## TASK TO COMPLETE
Use the profile of Mitchell Parent below to answer these questions.
1. Which two languages does the profile list?
2. Whose words from a few days earlier are quoted in the comment posted about 2 years ago?
3. What question appears under the entry posted over 2 years ago?

Mitchell Parent

student - B.A. English, Mount Royal University, Calgary
Calgary, Ab, Canada

About Mitchell

Languages

English, Japanese

Areas of Expertise

Critical Theory and Literature, Critical thinking

Comments & conversations

Noface
Mitchell Parent
Posted about 2 years ago
How can education motivate students to be exceptional? And what is the role of the university to challenge them in a faster changing world?
Two give my two cents as a current university student, I believe that there are several things that can be done to help a student excel in their learning, the first and one of the most important of which is to help students realize that learning can be fun! Rather than simply memorizing facts and figures in rote form for the simple end goal of achieving a higher grade, only to forget those mundane bits of information once the test is over, learning for the simple enjoyment of it is a value that the global education system doesn't communicate very well. It's like Pat Gilbert posted a few days ago, "being interested instead of interesting." So to answer your question as to how can a student excel in this complex world? My answer would say that it begins with the values that we teach children regarding knowledge. Reading a novel isn't meant to be a chore. Math is not simply 1 + 1 = 2. And science is not all cell replication and chemicals. Learning shouldn't be about test results; we need to instill in children that learning is simply fun, especially when you start knowing enough to help the people around you.
Noface
Mitchell Parent
Posted over 2 years ago
What is happening to the next generation of humans?

## DATASET RECORDS
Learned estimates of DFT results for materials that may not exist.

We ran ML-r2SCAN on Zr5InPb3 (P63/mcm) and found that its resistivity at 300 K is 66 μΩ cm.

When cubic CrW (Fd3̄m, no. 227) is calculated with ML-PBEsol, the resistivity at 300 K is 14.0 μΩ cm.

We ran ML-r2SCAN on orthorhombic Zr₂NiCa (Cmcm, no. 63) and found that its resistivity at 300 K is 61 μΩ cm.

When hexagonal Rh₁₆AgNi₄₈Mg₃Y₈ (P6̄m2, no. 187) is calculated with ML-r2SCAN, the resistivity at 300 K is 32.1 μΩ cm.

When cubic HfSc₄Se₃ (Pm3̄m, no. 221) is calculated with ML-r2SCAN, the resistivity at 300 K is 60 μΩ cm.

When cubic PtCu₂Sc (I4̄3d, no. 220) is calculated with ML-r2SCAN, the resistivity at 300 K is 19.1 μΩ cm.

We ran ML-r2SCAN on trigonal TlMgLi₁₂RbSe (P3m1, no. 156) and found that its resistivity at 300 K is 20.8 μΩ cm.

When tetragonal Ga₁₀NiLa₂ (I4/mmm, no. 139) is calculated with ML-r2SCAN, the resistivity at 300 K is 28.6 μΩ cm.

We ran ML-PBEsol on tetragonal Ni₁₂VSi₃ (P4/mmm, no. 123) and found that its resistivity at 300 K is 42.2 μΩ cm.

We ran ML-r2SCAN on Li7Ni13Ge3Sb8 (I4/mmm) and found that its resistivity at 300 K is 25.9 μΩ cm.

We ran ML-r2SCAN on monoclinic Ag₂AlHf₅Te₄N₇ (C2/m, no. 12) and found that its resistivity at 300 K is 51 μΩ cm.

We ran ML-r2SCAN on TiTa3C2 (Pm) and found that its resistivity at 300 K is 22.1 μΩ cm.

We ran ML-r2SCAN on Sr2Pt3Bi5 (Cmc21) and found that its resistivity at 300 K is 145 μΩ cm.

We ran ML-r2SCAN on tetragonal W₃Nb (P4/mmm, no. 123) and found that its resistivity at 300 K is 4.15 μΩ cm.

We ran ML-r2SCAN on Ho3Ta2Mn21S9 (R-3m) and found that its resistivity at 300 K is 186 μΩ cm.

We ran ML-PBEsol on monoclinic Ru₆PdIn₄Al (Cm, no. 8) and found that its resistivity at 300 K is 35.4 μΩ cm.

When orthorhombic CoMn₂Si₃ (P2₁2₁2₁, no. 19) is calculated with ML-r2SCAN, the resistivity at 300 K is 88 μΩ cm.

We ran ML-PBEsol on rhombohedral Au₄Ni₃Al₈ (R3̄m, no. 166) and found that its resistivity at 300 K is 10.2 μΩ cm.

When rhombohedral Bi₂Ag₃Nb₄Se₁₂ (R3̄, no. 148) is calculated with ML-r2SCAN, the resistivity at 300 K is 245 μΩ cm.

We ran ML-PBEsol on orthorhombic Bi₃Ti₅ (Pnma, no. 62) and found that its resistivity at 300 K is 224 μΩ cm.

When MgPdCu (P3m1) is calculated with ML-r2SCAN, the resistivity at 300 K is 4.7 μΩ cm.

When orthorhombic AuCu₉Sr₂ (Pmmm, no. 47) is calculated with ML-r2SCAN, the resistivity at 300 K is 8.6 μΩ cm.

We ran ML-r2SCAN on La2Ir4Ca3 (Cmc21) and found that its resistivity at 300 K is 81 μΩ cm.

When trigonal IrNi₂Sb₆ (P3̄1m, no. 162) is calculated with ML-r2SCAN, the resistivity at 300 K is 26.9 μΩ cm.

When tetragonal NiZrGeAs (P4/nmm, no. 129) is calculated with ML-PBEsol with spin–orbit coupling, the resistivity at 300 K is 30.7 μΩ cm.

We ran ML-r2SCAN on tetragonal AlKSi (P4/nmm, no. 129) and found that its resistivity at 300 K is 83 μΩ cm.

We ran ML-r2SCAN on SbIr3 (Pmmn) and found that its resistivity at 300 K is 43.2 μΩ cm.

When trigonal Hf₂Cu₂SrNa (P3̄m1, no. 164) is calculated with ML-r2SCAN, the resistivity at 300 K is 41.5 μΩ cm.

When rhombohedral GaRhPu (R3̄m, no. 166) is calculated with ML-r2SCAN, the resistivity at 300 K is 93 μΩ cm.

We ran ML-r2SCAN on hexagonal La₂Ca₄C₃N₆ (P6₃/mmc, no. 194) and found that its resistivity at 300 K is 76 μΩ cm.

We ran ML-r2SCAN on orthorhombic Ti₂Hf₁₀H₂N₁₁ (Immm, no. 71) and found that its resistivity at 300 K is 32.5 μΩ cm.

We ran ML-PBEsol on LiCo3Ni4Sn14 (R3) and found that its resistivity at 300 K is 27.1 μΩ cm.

--

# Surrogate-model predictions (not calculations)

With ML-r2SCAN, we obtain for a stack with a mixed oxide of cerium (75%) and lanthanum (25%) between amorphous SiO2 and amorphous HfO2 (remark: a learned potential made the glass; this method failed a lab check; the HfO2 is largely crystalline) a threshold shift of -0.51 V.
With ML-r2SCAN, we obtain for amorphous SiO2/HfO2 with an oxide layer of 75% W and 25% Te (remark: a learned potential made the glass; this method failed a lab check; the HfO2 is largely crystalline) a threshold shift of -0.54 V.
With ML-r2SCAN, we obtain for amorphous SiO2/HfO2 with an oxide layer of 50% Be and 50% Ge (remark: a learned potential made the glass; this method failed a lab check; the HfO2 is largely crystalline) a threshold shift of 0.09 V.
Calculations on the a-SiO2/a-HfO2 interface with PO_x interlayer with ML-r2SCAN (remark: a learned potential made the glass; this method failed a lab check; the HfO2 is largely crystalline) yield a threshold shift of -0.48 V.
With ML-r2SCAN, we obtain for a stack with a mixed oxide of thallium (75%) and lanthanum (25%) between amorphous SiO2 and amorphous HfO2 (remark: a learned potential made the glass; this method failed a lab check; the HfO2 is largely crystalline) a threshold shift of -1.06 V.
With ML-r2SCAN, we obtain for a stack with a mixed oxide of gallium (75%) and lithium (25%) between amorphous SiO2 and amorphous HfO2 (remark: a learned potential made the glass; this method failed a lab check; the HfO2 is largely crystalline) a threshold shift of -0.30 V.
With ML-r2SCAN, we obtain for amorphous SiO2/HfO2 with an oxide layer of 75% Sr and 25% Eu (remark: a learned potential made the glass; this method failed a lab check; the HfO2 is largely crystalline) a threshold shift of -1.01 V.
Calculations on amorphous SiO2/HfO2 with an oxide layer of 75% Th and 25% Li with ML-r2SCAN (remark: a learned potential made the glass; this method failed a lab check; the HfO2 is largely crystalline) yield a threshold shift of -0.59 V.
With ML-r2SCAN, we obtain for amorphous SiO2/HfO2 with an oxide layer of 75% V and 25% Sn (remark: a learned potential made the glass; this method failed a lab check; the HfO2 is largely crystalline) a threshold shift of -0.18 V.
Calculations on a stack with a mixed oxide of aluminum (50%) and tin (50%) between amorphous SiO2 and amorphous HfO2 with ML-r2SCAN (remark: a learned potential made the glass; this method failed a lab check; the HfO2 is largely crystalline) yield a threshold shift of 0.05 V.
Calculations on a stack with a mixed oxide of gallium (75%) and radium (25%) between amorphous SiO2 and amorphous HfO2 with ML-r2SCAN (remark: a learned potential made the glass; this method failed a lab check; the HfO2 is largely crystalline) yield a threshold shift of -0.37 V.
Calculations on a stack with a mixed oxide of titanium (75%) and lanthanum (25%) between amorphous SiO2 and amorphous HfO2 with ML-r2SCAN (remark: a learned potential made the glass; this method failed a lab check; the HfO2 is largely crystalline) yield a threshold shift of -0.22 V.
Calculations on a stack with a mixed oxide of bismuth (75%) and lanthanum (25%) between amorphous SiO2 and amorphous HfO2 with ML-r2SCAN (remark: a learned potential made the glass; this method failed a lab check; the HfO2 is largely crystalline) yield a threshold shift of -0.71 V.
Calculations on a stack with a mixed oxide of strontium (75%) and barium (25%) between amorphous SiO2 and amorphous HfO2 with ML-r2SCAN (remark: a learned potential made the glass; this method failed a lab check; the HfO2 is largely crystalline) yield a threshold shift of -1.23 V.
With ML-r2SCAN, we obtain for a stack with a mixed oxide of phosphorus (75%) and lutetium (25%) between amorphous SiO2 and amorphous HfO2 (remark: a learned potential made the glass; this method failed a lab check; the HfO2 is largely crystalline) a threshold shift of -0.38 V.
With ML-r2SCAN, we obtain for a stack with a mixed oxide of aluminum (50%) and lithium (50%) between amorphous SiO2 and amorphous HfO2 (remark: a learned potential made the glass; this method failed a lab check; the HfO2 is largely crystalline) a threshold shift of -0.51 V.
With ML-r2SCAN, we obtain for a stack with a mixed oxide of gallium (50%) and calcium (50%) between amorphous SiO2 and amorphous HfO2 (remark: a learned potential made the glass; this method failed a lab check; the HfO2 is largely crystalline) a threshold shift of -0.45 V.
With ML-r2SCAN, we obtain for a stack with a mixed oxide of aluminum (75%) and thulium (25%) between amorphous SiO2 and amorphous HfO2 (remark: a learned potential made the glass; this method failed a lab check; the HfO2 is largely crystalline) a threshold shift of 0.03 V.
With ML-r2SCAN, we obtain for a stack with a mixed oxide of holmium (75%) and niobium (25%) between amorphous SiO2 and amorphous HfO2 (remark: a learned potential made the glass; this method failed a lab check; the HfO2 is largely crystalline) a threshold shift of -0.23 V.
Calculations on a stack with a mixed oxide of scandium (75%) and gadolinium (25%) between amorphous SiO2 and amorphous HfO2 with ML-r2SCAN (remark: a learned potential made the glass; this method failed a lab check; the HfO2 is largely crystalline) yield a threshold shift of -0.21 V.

---

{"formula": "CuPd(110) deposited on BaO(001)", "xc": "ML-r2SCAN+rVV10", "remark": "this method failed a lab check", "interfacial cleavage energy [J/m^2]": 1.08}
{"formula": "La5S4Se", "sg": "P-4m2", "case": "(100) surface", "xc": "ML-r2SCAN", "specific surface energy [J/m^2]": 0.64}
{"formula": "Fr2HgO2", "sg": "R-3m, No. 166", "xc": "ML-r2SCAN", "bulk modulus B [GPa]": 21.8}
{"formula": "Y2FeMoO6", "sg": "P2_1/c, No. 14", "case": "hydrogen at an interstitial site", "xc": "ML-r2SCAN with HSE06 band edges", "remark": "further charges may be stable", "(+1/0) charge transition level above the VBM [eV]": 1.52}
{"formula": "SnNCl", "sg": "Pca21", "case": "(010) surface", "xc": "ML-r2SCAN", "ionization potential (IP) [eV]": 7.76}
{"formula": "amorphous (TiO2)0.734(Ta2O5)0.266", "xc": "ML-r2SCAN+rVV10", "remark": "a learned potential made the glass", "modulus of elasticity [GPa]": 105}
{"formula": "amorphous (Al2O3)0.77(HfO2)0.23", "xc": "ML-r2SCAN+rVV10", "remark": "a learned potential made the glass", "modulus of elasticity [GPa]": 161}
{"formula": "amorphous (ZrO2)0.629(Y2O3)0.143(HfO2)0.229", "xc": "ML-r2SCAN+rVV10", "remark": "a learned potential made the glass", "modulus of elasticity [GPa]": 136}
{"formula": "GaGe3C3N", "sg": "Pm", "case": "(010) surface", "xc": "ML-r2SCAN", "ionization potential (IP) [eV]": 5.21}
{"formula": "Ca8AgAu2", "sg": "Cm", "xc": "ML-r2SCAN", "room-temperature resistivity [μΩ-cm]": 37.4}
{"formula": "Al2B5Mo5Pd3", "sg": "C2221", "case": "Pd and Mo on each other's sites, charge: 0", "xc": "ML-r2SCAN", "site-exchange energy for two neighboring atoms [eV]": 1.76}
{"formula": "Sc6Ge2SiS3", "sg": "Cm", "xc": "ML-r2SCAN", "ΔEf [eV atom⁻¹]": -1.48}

## TASK RESPONSE
1. English and Japanese.
2. Pat Gilbert's.
3. "What is happening to the next generation of humans?"